In many parts of the world hyacinths are coveted for their heady fragrance and grown for use in the production of perfumes. You may not choose to go into the fragrance business, but may still wish to take full advantage of this outstanding scent. Plant hyacinths near where you will walk or sit come springtime. Pot up several handfuls. When the stems of colorful bells are just beginning to open, whisk the containers indoors. Then breath deeply. You've just grown your own home perfume. Nice, huh?
This truly remarkable hyacinth is a rich beetroot purple with petals that shade to maroon. The overall effect is a rich burgundy that has to be seen to be believed. Add to this the delightful scent of these enchanting blooms, and you’ve got a winner for pots, bowls and borders alike.
Find a location where the soil drains well. If there are still water puddles 5-6 hours after a hard rain, scout out another site. Or amend the soil with the addition of organic material to raise the level 2-3" to improve the drainage. Peat moss, compost, ground bark or decomposed manure all work well and are widely available. While hyacinths aren't fussy about soil, they will not survive in soggy soil or standing water.

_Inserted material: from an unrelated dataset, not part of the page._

First-principles data

Calculations on the (010) surface of Sc3In2N5 in Immm (6.9 Å film) with GGA-PBE yield an IP of 4.0 eV. With GGA-PBE, we obtain for the (100) surface of CaMnSi in P4/nmm (5.9 Å film) a magnetic moment of 0.7 Bohr magnetons per atom. With GGA-PBE, we obtain for Si2N2O in Cmc21 (remark: doubtful: it includes the strain energy of another functional's geometry) a formation energy from the elements of -1.6 eV atom⁻¹. In experiments on it, the formation enthalpy is -887.5 kJ/mol (sinoite, 298.15 K). Calculations on the neutral S vacancy (V_S) (site 3 of 4) in ZnCd2S2Se in #156 (36-atom supercell) with GGA-PBEsol yield a mean outward NN displacement Δr around the defect of 0.069 Å and a maximum atomic displacement in the host lattice of 0.831 Å. With GGA-PBEsol, we obtain for Ga replacing Si (Ga_Si) (site 1 of 7) in SnSi7 in #8 (with 3.57% gallium) (remark: doubtful) an average distance from the dopant site to its 4 nearest neighbors of 2.466 Å. Calculations on the (11-20) surface of In5P2As3 in R3m (4.3 Å film) with GGA-PBE yield an electron affinity (EA) of 3.6 eV. With PET-OMat-S (machine-learned potential), we obtain for In3P2As (11-20) in #156 (film 4.2 angstroms in thickness) a surface energy σ of 0.4 J m⁻². With GGA-PBE, we obtain for GaPO4 (100) in #82 (film 4.9 angstroms in thickness) (remark: doubtful: it includes the strain energy of another functional's geometry) a surface energy σ of 0.8 J m⁻². With HSEsol, we obtain for Zn2SrBaO2S2 (010) in #38 (film 3.9 angstroms in thickness) a computed band-gap energy of 3.9 eV. With GGA-PBEsol, we obtain for AlGaInP3 (010) in #44 (film 7.9 angstroms in thickness) an electron affinity (EA) of 4.2 eV. Calculations on a 2D sheet of SbBiSeTe2 in #160 (3-layer) with PBE+D3(BJ) (remark: doubtful) yield an IP of 4.8 eV. With r²SCAN, we obtain for a sheet of As2Se3 in P21/c (3 layers) a hole conductivity effective mass (directional harmonic mean) of 0.381 m_e. With GGA-PBEsol, we obtain for chalcopyrite MgSiAs2 in I-42d a formation energy from the elements of -0.3 eV atom⁻¹. Calculations on W2Ba3O9 in #167 with LDA yield a formation energy from the elements of -3.0 eV atom⁻¹. Calculations on AgCu2Sn in P-6m2 with LDA yield a formation energy from the elements of 0.2 eV atom⁻¹. With LDA, we obtain for Ta substituting for Mo in WMoTe4 in P-6m2 (under -1.5% of biaxial strain in the (0001) plane, 1 in 4) a computed maximum gap around the Fermi energy of 0.721 eV and a computed E_LUMO − E_HOMO of 0.000 eV. Calculations on Ca2N (11-20) in #166 (film 8.9 angstroms in thickness) with WC (remark: doubtful: it includes the strain energy of another functional's geometry) yield a surface energy σ of 1.0 J m⁻². With GGA-PBEsol, we obtain for the neutral Hf vacancy (V_Hf) in HfTiCN in #123 (-1% biaxial strain in the (001) plane of the ordered structure, 32-atom supercell) a mean outward NN displacement Δr around the defect of 0.047 Å and a maximum atomic displacement in the host lattice of 0.097 Å. With GGA-PBEsol, we obtain for Cd2Pb3S3Te2 (11-20) in #160 (film 4.2 angstroms in thickness) a computed direct gap Eg,dir of 1.774 eV. Calculations on a neutral Ga vacancy (site 2 of 4) in InGa4AlN6 in Cm (36-atom cell) with revPBE+D3(BJ) yield a total magnetization of the cell of 3 Bohr magnetons and a largest atomic spin magnetic moment of 0.746 Bohr magnetons. With GGA-PBEsol, we obtain for Li replacing Mg (Li_Mg) (site 2 of 3) in Zn2Mg5O7 in #166 (with 20% lithium) a largest atomic spin magnetic moment of 0.328 Bohr magnetons. With GGA-PBE, we obtain for CdHgSe2 in P-4m2 (under +0.5% of biaxial strain in the (001) plane) an a-axis lattice constant of 4.435 Å and a length of lattice vector c of 6.181 Å. Calculations on Zr3Ti2N5 in R-3m with GGA-PBE yield an electronic density of states near the Fermi level (within about 0.4 eV) of 0.383 states/eV per atom. With TPSS, we obtain for Hf substituting for Sc in a sheet of Sc2Ge2S5 (25% Hf) (remark: doubtful) a WF of 5.0 eV.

Site your hyacinths where they will get full day sun. In the hottest areas, a little afternoon is appreciated.
Dig holes and plant the hyacinths bulbs 7-8” deep and 6” apart. The bulbs are round, larger than a golf ball and have papery skins. Plant them with the pointed end facing up.
After planting, water hyacinths well to settle the soil around the bulbs. Roots will form in the autumn.